**Problem requirements**
Each line below should be copied exactly as it stands.

**Data to process**
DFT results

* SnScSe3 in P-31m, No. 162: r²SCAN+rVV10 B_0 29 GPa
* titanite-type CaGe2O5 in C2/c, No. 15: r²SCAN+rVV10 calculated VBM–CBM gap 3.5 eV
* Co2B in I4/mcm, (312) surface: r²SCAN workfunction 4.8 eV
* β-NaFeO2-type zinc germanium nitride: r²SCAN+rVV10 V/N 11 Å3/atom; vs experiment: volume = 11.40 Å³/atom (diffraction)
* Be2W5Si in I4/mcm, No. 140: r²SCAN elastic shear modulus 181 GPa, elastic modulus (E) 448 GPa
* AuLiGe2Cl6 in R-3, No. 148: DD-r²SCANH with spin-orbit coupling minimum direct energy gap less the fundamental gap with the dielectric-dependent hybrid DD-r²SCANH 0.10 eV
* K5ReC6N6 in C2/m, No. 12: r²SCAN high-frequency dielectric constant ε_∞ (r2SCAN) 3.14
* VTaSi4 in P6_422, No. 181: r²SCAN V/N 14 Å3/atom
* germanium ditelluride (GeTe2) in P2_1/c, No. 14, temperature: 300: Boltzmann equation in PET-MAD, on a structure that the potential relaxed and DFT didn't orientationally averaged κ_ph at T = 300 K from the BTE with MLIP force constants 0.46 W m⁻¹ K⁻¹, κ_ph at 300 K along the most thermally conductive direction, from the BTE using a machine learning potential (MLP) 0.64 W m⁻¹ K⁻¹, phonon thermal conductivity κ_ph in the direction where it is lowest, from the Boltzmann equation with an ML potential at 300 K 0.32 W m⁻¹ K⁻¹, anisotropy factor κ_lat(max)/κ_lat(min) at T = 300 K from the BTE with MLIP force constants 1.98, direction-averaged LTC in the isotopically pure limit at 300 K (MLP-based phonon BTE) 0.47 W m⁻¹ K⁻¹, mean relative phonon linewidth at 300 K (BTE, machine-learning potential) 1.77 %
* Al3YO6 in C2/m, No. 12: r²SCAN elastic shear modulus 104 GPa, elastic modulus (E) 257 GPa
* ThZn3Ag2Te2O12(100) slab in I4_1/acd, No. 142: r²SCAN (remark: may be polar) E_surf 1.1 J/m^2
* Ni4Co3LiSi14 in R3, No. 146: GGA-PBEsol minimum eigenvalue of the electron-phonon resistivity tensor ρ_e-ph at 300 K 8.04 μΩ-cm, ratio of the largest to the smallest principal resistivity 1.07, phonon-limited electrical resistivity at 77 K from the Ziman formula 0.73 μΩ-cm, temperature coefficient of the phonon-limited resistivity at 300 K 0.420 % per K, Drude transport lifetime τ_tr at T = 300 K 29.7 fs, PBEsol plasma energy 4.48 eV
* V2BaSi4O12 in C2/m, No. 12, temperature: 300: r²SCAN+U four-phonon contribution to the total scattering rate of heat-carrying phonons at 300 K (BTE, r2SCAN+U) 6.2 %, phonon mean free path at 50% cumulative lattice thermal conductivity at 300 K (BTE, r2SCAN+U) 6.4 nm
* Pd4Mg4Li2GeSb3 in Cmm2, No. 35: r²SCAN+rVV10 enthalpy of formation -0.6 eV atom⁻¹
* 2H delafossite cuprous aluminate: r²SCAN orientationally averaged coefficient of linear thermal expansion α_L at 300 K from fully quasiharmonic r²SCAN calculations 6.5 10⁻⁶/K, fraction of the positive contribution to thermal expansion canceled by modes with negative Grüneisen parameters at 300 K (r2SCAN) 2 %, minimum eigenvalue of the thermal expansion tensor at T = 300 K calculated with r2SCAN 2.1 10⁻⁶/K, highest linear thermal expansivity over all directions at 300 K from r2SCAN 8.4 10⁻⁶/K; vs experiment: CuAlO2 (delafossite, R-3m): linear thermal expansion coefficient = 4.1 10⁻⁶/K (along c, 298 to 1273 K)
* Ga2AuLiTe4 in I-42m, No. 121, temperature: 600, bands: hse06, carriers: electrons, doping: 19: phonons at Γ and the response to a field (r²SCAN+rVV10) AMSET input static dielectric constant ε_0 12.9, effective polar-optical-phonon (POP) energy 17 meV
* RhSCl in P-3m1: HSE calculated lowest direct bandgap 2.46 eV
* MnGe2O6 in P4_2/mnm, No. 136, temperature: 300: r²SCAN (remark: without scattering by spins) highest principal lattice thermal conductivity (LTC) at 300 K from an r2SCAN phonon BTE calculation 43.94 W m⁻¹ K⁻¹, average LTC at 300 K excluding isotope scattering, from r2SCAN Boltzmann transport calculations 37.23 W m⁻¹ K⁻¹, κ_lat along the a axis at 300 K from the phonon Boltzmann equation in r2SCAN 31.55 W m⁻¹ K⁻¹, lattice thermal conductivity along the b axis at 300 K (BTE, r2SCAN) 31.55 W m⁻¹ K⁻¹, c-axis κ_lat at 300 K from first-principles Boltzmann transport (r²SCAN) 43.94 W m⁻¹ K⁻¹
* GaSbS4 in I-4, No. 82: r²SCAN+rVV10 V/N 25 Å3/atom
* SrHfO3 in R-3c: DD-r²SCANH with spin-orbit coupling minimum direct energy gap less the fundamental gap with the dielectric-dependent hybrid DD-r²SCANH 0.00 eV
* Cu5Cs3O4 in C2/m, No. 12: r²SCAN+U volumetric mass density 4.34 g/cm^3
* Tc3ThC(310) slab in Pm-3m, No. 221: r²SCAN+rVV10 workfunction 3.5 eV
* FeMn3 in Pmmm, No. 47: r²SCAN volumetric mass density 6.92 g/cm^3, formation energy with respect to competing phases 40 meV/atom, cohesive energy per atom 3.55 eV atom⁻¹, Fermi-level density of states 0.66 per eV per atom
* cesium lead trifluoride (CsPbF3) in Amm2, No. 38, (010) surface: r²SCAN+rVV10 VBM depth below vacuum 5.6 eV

**Answer space**
DFT results

* SnScSe3 in P-31m, No. 162: r²SCAN+rVV10 B_0 29 GPa
* titanite-type CaGe2O5 in C2/c, No. 15: r²SCAN+rVV10 calculated VBM–CBM gap 3.5 eV
* Co2B in I4/mcm, (312) surface: r²SCAN workfunction 4.8 eV
* β-NaFeO2-type zinc germanium nitride: r²SCAN+rVV10 V/N 11 Å3/atom; vs experiment: volume = 11.40 Å³/atom (diffraction)
* Be2W5Si in I4/mcm, No. 140: r²SCAN elastic shear modulus 181 GPa, elastic modulus (E) 448 GPa
* AuLiGe2Cl6 in R-3, No. 148: DD-r²SCANH with spin-orbit coupling minimum direct energy gap less the fundamental gap with the dielectric-dependent hybrid DD-r²SCANH 0.10 eV
* K5ReC6N6 in C2/m, No. 12: r²SCAN high-frequency dielectric constant ε_∞ (r2SCAN) 3.14
* VTaSi4 in P6_422, No. 181: r²SCAN V/N 14 Å3/atom
* germanium ditelluride (GeTe2) in P2_1/c, No. 14, temperature: 300: Boltzmann equation in PET-MAD, on a structure that the potential relaxed and DFT didn't orientationally averaged κ_ph at T = 300 K from the BTE with MLIP force constants 0.46 W m⁻¹ K⁻¹, κ_ph at 300 K along the most thermally conductive direction, from the BTE using a machine learning potential (MLP) 0.64 W m⁻¹ K⁻¹, phonon thermal conductivity κ_ph in the direction where it is lowest, from the Boltzmann equation with an ML potential at 300 K 0.32 W m⁻¹ K⁻¹, anisotropy factor κ_lat(max)/κ_lat(min) at T = 300 K from the BTE with MLIP force constants 1.98, direction-averaged LTC in the isotopically pure limit at 300 K (MLP-based phonon BTE) 0.47 W m⁻¹ K⁻¹, mean relative phonon linewidth at 300 K (BTE, machine-learning potential) 1.77 %
* Al3YO6 in C2/m, No. 12: r²SCAN elastic shear modulus 104 GPa, elastic modulus (E) 257 GPa
* ThZn3Ag2Te2O12(100) slab in I4_1/acd, No. 142: r²SCAN (remark: may be polar) E_surf 1.1 J/m^2
* Ni4Co3LiSi14 in R3, No. 146: GGA-PBEsol minimum eigenvalue of the electron-phonon resistivity tensor ρ_e-ph at 300 K 8.04 μΩ-cm, ratio of the largest to the smallest principal resistivity 1.07, phonon-limited electrical resistivity at 77 K from the Ziman formula 0.73 μΩ-cm, temperature coefficient of the phonon-limited resistivity at 300 K 0.420 % per K, Drude transport lifetime τ_tr at T = 300 K 29.7 fs, PBEsol plasma energy 4.48 eV
* V2BaSi4O12 in C2/m, No. 12, temperature: 300: r²SCAN+U four-phonon contribution to the total scattering rate of heat-carrying phonons at 300 K (BTE, r2SCAN+U) 6.2 %, phonon mean free path at 50% cumulative lattice thermal conductivity at 300 K (BTE, r2SCAN+U) 6.4 nm
* Pd4Mg4Li2GeSb3 in Cmm2, No. 35: r²SCAN+rVV10 enthalpy of formation -0.6 eV atom⁻¹
* 2H delafossite cuprous aluminate: r²SCAN orientationally averaged coefficient of linear thermal expansion α_L at 300 K from fully quasiharmonic r²SCAN calculations 6.5 10⁻⁶/K, fraction of the positive contribution to thermal expansion canceled by modes with negative Grüneisen parameters at 300 K (r2SCAN) 2 %, minimum eigenvalue of the thermal expansion tensor at T = 300 K calculated with r2SCAN 2.1 10⁻⁶/K, highest linear thermal expansivity over all directions at 300 K from r2SCAN 8.4 10⁻⁶/K; vs experiment: CuAlO2 (delafossite, R-3m): linear thermal expansion coefficient = 4.1 10⁻⁶/K (along c, 298 to 1273 K)
* Ga2AuLiTe4 in I-42m, No. 121, temperature: 600, bands: hse06, carriers: electrons, doping: 19: phonons at Γ and the response to a field (r²SCAN+rVV10) AMSET input static dielectric constant ε_0 12.9, effective polar-optical-phonon (POP) energy 17 meV
* RhSCl in P-3m1: HSE calculated lowest direct bandgap 2.46 eV
* MnGe2O6 in P4_2/mnm, No. 136, temperature: 300: r²SCAN (remark: without scattering by spins) highest principal lattice thermal conductivity (LTC) at 300 K from an r2SCAN phonon BTE calculation 43.94 W m⁻¹ K⁻¹, average LTC at 300 K excluding isotope scattering, from r2SCAN Boltzmann transport calculations 37.23 W m⁻¹ K⁻¹, κ_lat along the a axis at 300 K from the phonon Boltzmann equation in r2SCAN 31.55 W m⁻¹ K⁻¹, lattice thermal conductivity along the b axis at 300 K (BTE, r2SCAN) 31.55 W m⁻¹ K⁻¹, c-axis κ_lat at 300 K from first-principles Boltzmann transport (r²SCAN) 43.94 W m⁻¹ K⁻¹
* GaSbS4 in I-4, No. 82: r²SCAN+rVV10 V/N 25 Å3/atom
* SrHfO3 in R-3c: DD-r²SCANH with spin-orbit coupling minimum direct energy gap less the fundamental gap with the dielectric-dependent hybrid DD-r²SCANH 0.00 eV
* Cu5Cs3O4 in C2/m, No. 12: r²SCAN+U volumetric mass density 4.34 g/cm^3
* Tc3ThC(310) slab in Pm-3m, No. 221: r²SCAN+rVV10 workfunction 3.5 eV
* FeMn3 in Pmmm, No. 47: r²SCAN volumetric mass density 6.92 g/cm^3, formation energy with respect to competing phases 40 meV/atom, cohesive energy per atom 3.55 eV atom⁻¹, Fermi-level density of states 0.66 per eV per atom
* cesium lead trifluoride (CsPbF3) in Amm2, No. 38, (010) surface: r²SCAN+rVV10 VBM depth below vacuum 5.6 eV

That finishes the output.